Jacoby held a series of meetings in December and January to ensure all Soldiers were afforded an opportunity to hear about the impact of the recent merger to United StatesForces-Iraq and to understand the roles they will continue to play before the unit returns to Fort Lewis, Wash.
With the merger, Jacoby explained his transition from commanding general of Multi-National Corps-Iraq to United States Forces-Iraq deputy commanding general of operations. He told the Soldiers that they will continue to work with and support three subordinate commands - United States Divisions North, Center and South.
"You should not feel any anxiety about this change. You will still be supporting the divisions, providing staff support and helping us in the decision-making process," he said.
A measure of how successful Servicemembers have been in those roles is evident by the positive way the divisions feel about working with corps-level staff, he said.
The relationship between USF-I and the divisions will be of great importance as Fort Hood's III Corps replaces I Corps in the upcoming months. Jacoby said the Soldiers need to continue to set incoming personnel up for success, and he has no doubt that will happen.

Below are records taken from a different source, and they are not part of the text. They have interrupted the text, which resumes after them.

Computed values

B2GP-PLYP-D3(BJ)//ωB97X-D3(BJ) predicts that the gas-phase dissociative electron attachment e⁻ + WH2Cl → WHCl + H⁻ (remark: not checked against measurements) has a thermodynamic energy threshold E_thr at 0 K of 2.41 eV.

| compound | space group | functional | result |
|---|---|---|---|
| Ba4PtAg | P4/mmm | DFT-r2SCAN | mean atoms-in-molecules (AIM) basin volume for Ba 35.6 Å3; mean atoms-in-molecules (AIM) basin volume for Pt 48.8 Å3; mean atoms-in-molecules (AIM) basin volume for Ag 52.0 Å3 |
| Y2ScPdGa3Ge2 | Amm2 | DFT-r2SCAN | computed electronic band gap 0.00 eV |
| GaRh3Zn2 | P4/mmm | DFT-r2SCAN | CIELAB lightness L* 76; a* value -1; colour coordinate b* 0.00; CIE 1976 a,b chroma 2 |
| Pd3AgGa2 | P4/mmm | DFT-r2SCAN | spectral width of the hyperbolic regime 0.00 eV; mean ε2 over 800–2500 nm (interband only, no Drude term) 21 |
| CuMg3PdPtY3 | P-6 | DFT-r2SCAN | Cu quadrupolar coupling constant CQ (absolute value) 3.00 MHz; maximum copper nuclear quadrupole resonance (NQR) frequency 1.50 MHz |
| Ag3Cl8W | C222 | r²SCAN+U+rVV10 | EFG Vzz (W) 7.10 ×10²¹ V/m²; EFG asymmetry parameter η at the W site 0.35 |
| C17H13ClN2O | P-1 | r²SCAN+rVV10 | electron DOS mass mde 4.2 m_0; effective density of states in the conduction band at room temperature 2.1e+20 cm^-3; energy of the next conduction band above the lowest one 0.07 eV; hole effective mass 6.2 m_0; hole density-of-states effective mass 5.4 m_0; effective density of states for holes at room temperature 3.2e+20 cm^-3 |
| C9H9NO3S | P-1 | r²SCAN+rVV10 | elastic stiffness C11 13.8 GPa; elastic stiffness C12 11.6 GPa; elastic stiffness C13 9.4 GPa; elastic stiffness C22 28.0 GPa; elastic stiffness C23 12.0 GPa; elastic stiffness C33 30.6 GPa |
| BaSbS2F | P4/nmm | r²SCAN shifted to the HSE06 gap | direct-transition absorption onset at α = 10 × 10⁴ cm⁻¹ 1.10 eV; optical absorption coefficient for vertical transitions at a wavelength of 589 nm 51 per μm; ideal solar conversion efficiency of a 0.5 micron thick PV cell without phonon-assisted absorption 23.6 % |
| Ba3Hf2O7 | I4/mmm | r²SCAN shifted to the HSE06 gap | direct-transition absorption onset at α = 1 × 10⁴ cm⁻¹ 5.34 eV; computed optical absorption onset relative to Eg 0.16 eV; direct-transition absorption onset at α = 10 × 10⁴ cm⁻¹ 6.06 eV; optical absorption coefficient for vertical transitions at a wavelength of 589 nm 0.00 per μm; ideal solar conversion efficiency of a 0.5 micron thick PV cell without phonon-assisted absorption 0.0 % |
| BO9Tb3W | P6_3 | DFT-r2SCAN | avg. Bader charge (Tb) 2.27 e; avg. Bader charge (W) 3.11 e; avg. Bader charge (B) 2.40 e; avg. Bader charge (O) -1.37 e |
| TiYZn2 | P4/mmm | DFT-r2SCAN | NN Ti–Zn separation 2.75 Å; NN Y–Zn separation 3.07 Å |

"We will seamlessly move into our transition. (III Corps) will be walking into a well-oiled machine and ready to go," he said.
With the first element of I Corps' Headquarters already redeployed, Jacoby reminded those remaining that there is still a mission at hand.

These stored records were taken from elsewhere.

r²SCAN run on TaGa3 (I4/mmm), at 3 GPa finished: calculated band-gap energy = 0.0 eV
HSE06 run on calcium zinc oxide (Ca3ZnO4) (Pm-3m) finished: calculated band-gap energy = 2.2 eV
HSEsol run on hafnium zirconium titanium oxide (HfZr2TiO8) (C222), (001)-plane biaxial strain: +3.6% finished: calculated band-gap energy = 4.6 eV
HSE06@PBE run on orthorhombic zinc germanium nitride, (001)-plane biaxial strain: +1.5% finished: calculated band-gap energy = 3.1 eV; vs experimental value: unstrained ZnGeN2 (Pna21): band gap = 3.2 eV (powder, diffuse reflectance at room temperature)
GW (G0W0@PBE) run on 4H-silicon carbide, (0001) plane strained biaxially by +3.6%, remaining dimensions unchanged finished: calculated band-gap energy = 2.8 eV; vs experimental value: unstrained SiC (4H, P63mc): band gap = 3.26 eV (indirect)
WC run on tin germanide (SnGe) (Pmna), (001)-plane biaxial strain: +1% finished: calculated band-gap energy = 0.0 eV
HSE06 run on hafnium zirconium titanium oxide (Hf2ZrTiO8) (P-42m) finished: calculated band-gap energy = 5.1 eV
revPBE run on zinc nickel oxide (ZnNi2O4) (Fd-3m), NSP calculation finished: calculated band-gap energy = 0.0 eV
Computed values

| formula | symmetry | functional | calculated band gap [eV] | experiment |
|---|---|---|---|---|
| RbCuThS3 | Cmcm | DFT (r2SCAN) | 2.28 | - |
| α-triphosphorus pentanitride | C2/c | hybrid DFT (HSE06) | 5.06 | P3N5 (amorphous): optical gap 5.1 eV (film, approximate value) |
| RbLi3BeO3 | Aem2 | hybrid DFT (HSE06) | 6.07 | - |
| Cs2AgCuBr6 | I4/mmm | DD-r²SCANH with spin-orbit coupling | 0.39 | - |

Calculated properties

crystal  symmetry  method  mean Hg-site bond distance (CN = 5) [Å]
PdHgP₄  Pc  PBEsol  2.662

"We are not just holding steady, we need to finish strong. We have done more than anyone could have ever expected," he said. "We have a period of intense transition ahead with elections and the drawdown to 50,000 Servicemembers. We will define the final stages of the U.S. role in Iraq, and I think that it will be very positive."
Although Soldiers are not continuing to patrol and conduct missions in the cities, Advise and Assist Brigades are actively supporting the Iraqi Security Forces; civil capacity projects are continuing to grow with assistance from troops and civilians throughout Iraq and Servicemembers still interact and teach their Iraqi counterparts.

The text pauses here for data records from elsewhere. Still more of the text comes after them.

First-principles data

| formula | system | theory | remark | result |
|---|---|---|---|---|
| a-In2O3 | O atom (bonded to 4 In; 3.05 Å from the defect) at interstitial H (charge -1; as H on metal; nearest metals In at 1.9 Å, In at 2.0 Å, In at 2.9 Å, In at 3.1 Å and In at 3.1 Å) | r2SCAN | such values missed their lab check; a learned potential made the glass; usually not the lowest form at this charge | ¹⁷O QCC (C_Q) 2.53 MHz; ηQ 0.43 |
| a-InGaZnO4 | O atom (bonded to 3 In; 3.08 Å from the defect) at an O vacancy (charge 0; the missing O was bonded to 3 In and 1 Zn; nearest metals In at 1.3 Å, In at 2.1 Å, Zn at 2.2 Å, In at 2.9 Å and Ga at 3.0 Å) | r2SCAN | such values missed their lab check; a learned potential made the glass | ¹⁷O QCC (C_Q) 4.68 MHz; ηQ 0.16 |
| amorphous 1:1:2 indium-gallium-zinc oxide | O atom (bonded to 1 In and 2 Ga at 1.81 to 2.38 Å), quenched sample no. 2, free of defects | LAK on r²SCAN geometries | such values missed their lab check; a learned potential made the glass | ¹⁷O QCC (C_Q) 4.30 MHz |
| amorphous In-Ga mixed oxide with a molar In-to-Ga ratio of 1:1 | O atom (bonded to 1 In and 3 Ga; 2.91 Å from the defect) at interstitial H (charge -1; as a hydroxyl; nearest metals Ga at 2.6 Å, In at 2.6 Å, In at 2.6 Å, In at 2.7 Å and In at 3.2 Å) | r2SCAN | such values missed their lab check; a learned potential made the glass; it may ionize in a larger cell; metals trap two of the electrons, and in HSE06 such forms are almost never as stable as charge +1 | ¹⁷O QCC (C_Q) 2.65 MHz; ηQ 0.81 |
| amorphous In-Ga-Zn oxide (In:Ga:Zn = 2:1:2) | O atom (bonded to 1 In and 3 Ga; 2.80 Å from the defect) at an O vacancy holding one H (charge -1; as H on metal; the missing O was bonded to 1 In, 1 Ga and 1 Zn; nearest metals Ga at 1.9 Å, Zn at 1.9 Å, In at 2.2 Å, In at 3.5 Å and Ga at 3.5 Å) | LAK on r²SCAN geometries | such values missed their lab check; a learned potential made the glass; it may ionize in a larger cell; metals trap two of the electrons, and in HSE06 such forms are almost never as stable as charge +1 | ¹⁷O QCC (C_Q) 1.69 MHz |
| amorphous In-Ga-Zn oxide (In:Ga:Zn = 3:1:1) | O atom (bonded to 1 In, 1 Ga and 1 Zn at 1.86 to 2.14 Å), defect-free, quenched sample 1 | HSE06 on r²SCAN geometries | such values missed their lab check; a learned potential made the glass | ¹⁷O QCC (C_Q) 3.39 MHz |
| amorphous 2:3:1 indium-gallium-zinc oxide | O atom (bonded to 1 In and 2 Ga at 1.85 to 2.09 Å), quenched sample no. 2, free of defects | HSE06 on r²SCAN geometries | such values missed their lab check; a learned potential made the glass | ¹⁷O QCC (C_Q) 5.24 MHz |
| amorphous 2:1:3 indium-gallium-zinc oxide | O atom (bonded to 2 In and 2 Zn at 1.88 to 2.39 Å), quenched sample no. 1, free of defects | HSE06 on r²SCAN geometries | such values missed their lab check; a learned potential made the glass | ¹⁷O QCC (C_Q) 3.51 MHz |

Most importantly, Jacoby told his troops that they must remain a team in order to finish strong.
"In your last 60 or 70 days, you still have important work to do. We will still remain the I Corps team, and it means a heck of a lot," he said.
I Corps' current deployment marks the first time in more than 50 years the unit has deployed in support of combat operations.
"We brought the patch back," he said. "Wear it with pride. We are the most decorated corps in the United States Army."